*Task objective*.
Pull every line with the word "crossed" out of the entries below.

*** Opening Raw data ***

Simulation summary

wurtzite ZnTe, (10-10)-oriented surface, 14.8 Å thick layer | PBEsol | calculated minimum vertical band gap 1.564 eV [experimental value: ZnTe (P63mc): band gap = 2.3 eV (nanostructure, micro-photoluminescence of single nanowires at room temperature)]
Mg2Ti3O8 [#12], (100)-oriented surface, 4.9 Å thick layer | PBE+U | calculated minimum vertical band gap 3.283 eV
La2GaAlO6 [I4/m], (100) surface, 8.1 Å film | PBEsol | calculated minimum vertical band gap 3.339 eV
ZrSeTe [#156], atomically thin sheet, 2L | r²SCAN+D3(BJ) (remark: doubtful: the gap is so narrow that the bands may be crossed or inverted) | calculated minimum vertical band gap 0.649 eV
rock-salt RbBr [Fm-3m], (110) surface, 7.4 Å film | PBE0@PBE | calculated minimum vertical band gap 5.388 eV [experimental value: bulk RbBr (rock salt, Fm-3m): band gap = 7.2 eV (mostly low-temperature values)]
MgZnSe2 [#186], (10-10)-oriented surface, 7.2 Å thick layer | PBE0@PBE | calculated minimum vertical band gap 3.529 eV
CsNiCl3-type CsCdBr3, (10-10)-oriented surface, 20.5 Å thick layer | TPSS | calculated minimum vertical band gap 3.281 eV [experimental value: bulk CsCdBr3 (P63/mmc): optical gap = 4.1 eV (experimental value quoted from earlier work)]
alpha-quartz SiO2, (0001)-oriented surface, 9.1 Å thick layer | PBEsol+D3(BJ) | calculated minimum vertical band gap 3.910 eV [experimental value: bulk SiO2 (P42/mnm): optical gap = 8.75 eV (single crystal, 290 K, optical absorption threshold)]
M-YTaO4 | PBE | calculated minimum vertical band gap 4.158 eV [experimental value: band gap = 5.0 eV (transmittance)]
WMoSe4 [#51], atomically thin sheet, 2L | r²SCAN+D3(BJ) | calculated minimum vertical band gap 1.518 eV [experimental value: bulk WMoSe4 (alloy, P63/mmc): smallest direct gap = 1.6 eV (80 K, reflectance)]
YSc2N3 [#12], (010)-oriented surface, 14.8 Å thick layer | PBE0 | calculated minimum vertical band gap 1.952 eV
InGa2N3 [#36], (100)-oriented surface, 5.0 Å thick layer | revPBE+D3(BJ) | calculated minimum vertical band gap 1.262 eV
rhombohedral LaAlO3 [R-3c], (11-20) surface, 10.7 Å film | HSE06 | calculated minimum vertical band gap 5.199 eV [experimental value: bulk LaAlO3 (R-3c): band gap = 5.6 eV (single crystal, optical measurement)]
SrCdZnAs2 [#156], (11-20)-oriented surface, 6.5 Å thick layer | HSE06@PBE | calculated minimum vertical band gap 1.000 eV
InGaS2 [R3m], sheet, 1 layer | r²SCAN+D3(BJ) | calculated minimum vertical band gap 2.433 eV
YCl3 [#12], atomically thin sheet, 2L | rVV10 | calculated minimum vertical band gap 4.743 eV
orthorhombic GeS [Pnma] | HSE06@PBE | calculated minimum vertical band gap 1.807 eV [experimental value: smallest direct gap = 1.59 eV (single crystal, 295 K, photoreflectance)]
Ge2Sb2Se5 [#164] | HSE06@PBE | calculated minimum vertical band gap 0.467 eV
GeSSe [#156], atomically thin sheet, 2L | HSE06 | calculated minimum vertical band gap 1.188 eV
AlPO4 [P21], (001) surface, 13.5 Å film | LAK | calculated minimum vertical band gap 4.968 eV
karrooite (MgTi2O5) [Cmcm], (001) surface, 15.2 Å film | PBE | calculated minimum vertical band gap 2.585 eV [experimental value: bulk MgTi2O5 (pseudobrookite, Cmcm): band gap = 3.4 eV]
Na2BrCl [#123], (110)-oriented surface, 5.8 Å thick layer | PBE0@PBE | calculated minimum vertical band gap 6.680 eV
W2MoS4Se2 [#8], atomically thin sheet, 1-layer slab | HSE06@PBE | calculated minimum vertical band gap 2.329 eV
wurtzite GaAs | r²SCAN | calculated minimum vertical band gap 0.943 eV [experimental value: GaAs (zincblende, F-43m): band gap = 1.4 eV]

Simulation summary

Within rev-vdW-DF2, Li2ClI (Amm2, no. 38) is found to have a volume of 24.0 Å³ per atom. Within PET-OMat-S (machine-learned potential), Pb7S4Se3 (R3m, no. 160) is found to have a lowest optical phonon at the zone centre (negative if imaginary) of 19.56 cm⁻¹.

- MoSiGe (P3_212): r2SCAN+D3(BJ)-ATM (remark: doubtful: the gap is so narrow that the bands may be crossed or inverted) calculated bandgap 0.12 eV
- Pb3MgSnTe5 (R3m): r2SCAN calculated bandgap 0.74 eV
- tetragonal perovskite lead titanate: LDA (VWN) calculated bandgap 1.75 eV
- In3Al3GaSbAs6 (Cm): GW (G₀W₀@r2SCAN) calculated bandgap 1.14 eV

{"formula": "B2 VRu", "sg": "Pm-3m", "xc": "r2SCAN", "modulus of rigidity (G) [GPa]": 100, "Young's modulus [GPa]": 264}
{"formula": "Mg4V4B6O5", "sg": "#166", "xc": "PBE", "modulus of rigidity (G) [GPa]": 134, "Young's modulus [GPa]": 330}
First-principles data

| formula | symmetry | method | remark | mixing enthalpy with respect to I4/mcm BaZrO3 and I4/mcm BaSnO3 [meV per atom] |
|---|---|---|---|---|
| cubic Ba2ZrSnO6 | Fm-3m | rigid-ion Morse (force field) | doubtful | -0.746 |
{"compound": "Ge3Si5", "space_group": "Cmm2, #35", "system": "external pressure of 2 GPa", "method": "GGA-PBE", "remark": "without LO-TO splitting", "highest phonon wavenumber at q = 0 (without LO–TO splitting) [cm^-1]": 486}
{"compound": "Ti2SrBaO6", "space_group": "Cm, #8", "system": "under biaxial strain of +2% in the (001) plane, other dimensions fixed", "method": "MACE-MPA-0+D3(BJ) (machine-learned potential)", "remark": "without LO-TO splitting", "highest phonon wavenumber at q = 0 (without LO–TO splitting) [cm^-1]": 728}
{"compound": "zinc-blende GaP", "system": "uniaxially strained by -1% along [110]", "method": "LDA", "remark": "without LO-TO splitting", "highest phonon wavenumber at q = 0 (without LO–TO splitting) [cm^-1]": 372, "experiment": "unstrained GaP (F-43m): highest zone-centre phonon 364.2 cm⁻¹ (far-infrared ellipsometry)"}
{"compound": "Hg4Te3Se", "space_group": "P-43m, #215", "method": "Stillinger-Weber (force field)", "remark": "without LO-TO splitting", "highest phonon wavenumber at q = 0 (without LO–TO splitting) [cm^-1]": 198}
{"compound": "rhombohedral GeTe", "method": "PET-OMat-S (machine-learned potential)", "remark": "without LO-TO splitting", "highest phonon wavenumber at q = 0 (without LO–TO splitting) [cm^-1]": 147, "experiment": "highest zone-centre phonon 122 cm⁻¹ (rhombohedral, A1 mode, Raman)"}
{"compound": "TiS2", "space_group": "P63/mmc", "system": "-1% uniaxial strain along [0001]", "method": "LDA", "remark": "without LO-TO splitting", "highest phonon wavenumber at q = 0 (without LO–TO splitting) [cm^-1]": 403}
{"compound": "SnSi3", "space_group": "Fmm2, #42", "method": "GFN1-xTB (tight binding)", "remark": "without LO-TO splitting", "highest phonon wavenumber at q = 0 (without LO–TO splitting) [cm^-1]": 474}
{"compound": "NbP", "space_group": "P63/mmc, #194", "method": "PET-MAD-S 1.6 (machine-learned potential)", "remark": "doubtful: it relaxed to a cell whose proportions differ from the given one's by over 8%; without LO-TO splitting", "highest phonon wavenumber at q = 0 (without LO–TO splitting) [cm^-1]": 411, "experiment": "NbP (I41md): highest zone-centre phonon 391 cm⁻¹ (single crystal, Raman at room temperature)"}
{"compound": "Mg3Lu", "space_group": "Pm-3m, #221", "method": "SevenNet-0 (machine-learned potential)", "remark": "without LO-TO splitting", "highest phonon wavenumber at q = 0 (without LO–TO splitting) [cm^-1]": 172}
{"compound": "Ga5Al2P2As5", "space_group": "R3m", "method": "PET-MAD-S 1.6+D3(BJ) (machine-learned potential)", "remark": "without LO-TO splitting", "highest phonon wavenumber at q = 0 (without LO–TO splitting) [cm^-1]": 413}
{"compound": "Nb3CN2", "space_group": "P-3m1, #164", "method": "PET-MAD-S 1.6 (machine-learned potential)", "remark": "without LO-TO splitting", "highest phonon wavenumber at q = 0 (without LO–TO splitting) [cm^-1]": 598}
{"compound": "EuZn2PAs", "space_group": "P3m1", "method": "MACE-MPA-0 (machine-learned potential)", "remark": "without LO-TO splitting", "highest phonon wavenumber at q = 0 (without LO–TO splitting) [cm^-1]": 248}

r2SCAN run on NH₄LiSO₄ (No. 33) finished: a-axis hole effective mass = 6.7 m₀, m*_h,b = 25 m₀, hole mass parallel to the c-axis = 28 m₀
r2SCAN run on Pa₂AlMnO₈ (No. 12) finished: 3d-projected electron count per Mn site in the occupied bands = 4.9, mean energy of the filled manganese 3d states measured from the valence band edge = -2.50 eV, 3p-projected electron count per Al site in the occupied bands = 0.6, mean energy of the filled aluminum 3p states measured from the valence band edge = -3.81 eV, 6d-projected electron count per Pa site in the occupied bands = 1.5, mean energy of the filled protactinium 6d states measured from the valence band edge = -3.57 eV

DFT results

Within r2SCAN meta-GGA, La3 Mg2 O14 Sb3 (No. 166) is found to have a calculated density of 6.08 g/cc, a decomposition energy ΔE$_d$ (compound minus competing phases) of 7 meV/atom and an atomisation energy per atom of 5.50 eV atom⁻¹. Al1 B2 Li2 (No. 166) was studied in r2SCAN+rVV10, where its enthalpy of formation equals -0.10 eV atom⁻¹. Cu4 O12 Sb1 Ta2 Zn1 (No. 1) was studied in r2SCAN+U, where its net magnetization equals 0.00 μ_B/atom. Al4 Co2 O9(0001) surface (No. 165) (treated as non-magnetic) was studied in r2SCAN meta-GGA, where its IP equals 5.23 eV.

*** Closing Raw data ***

*Problem solution*.
ZrSeTe [#156], atomically thin sheet, 2L | r²SCAN+D3(BJ) (remark: doubtful: the gap is so narrow that the bands may be crossed or inverted) | calculated minimum vertical band gap 0.649 eV
- MoSiGe (P3_212): r2SCAN+D3(BJ)-ATM (remark: doubtful: the gap is so narrow that the bands may be crossed or inverted) calculated bandgap 0.12 eV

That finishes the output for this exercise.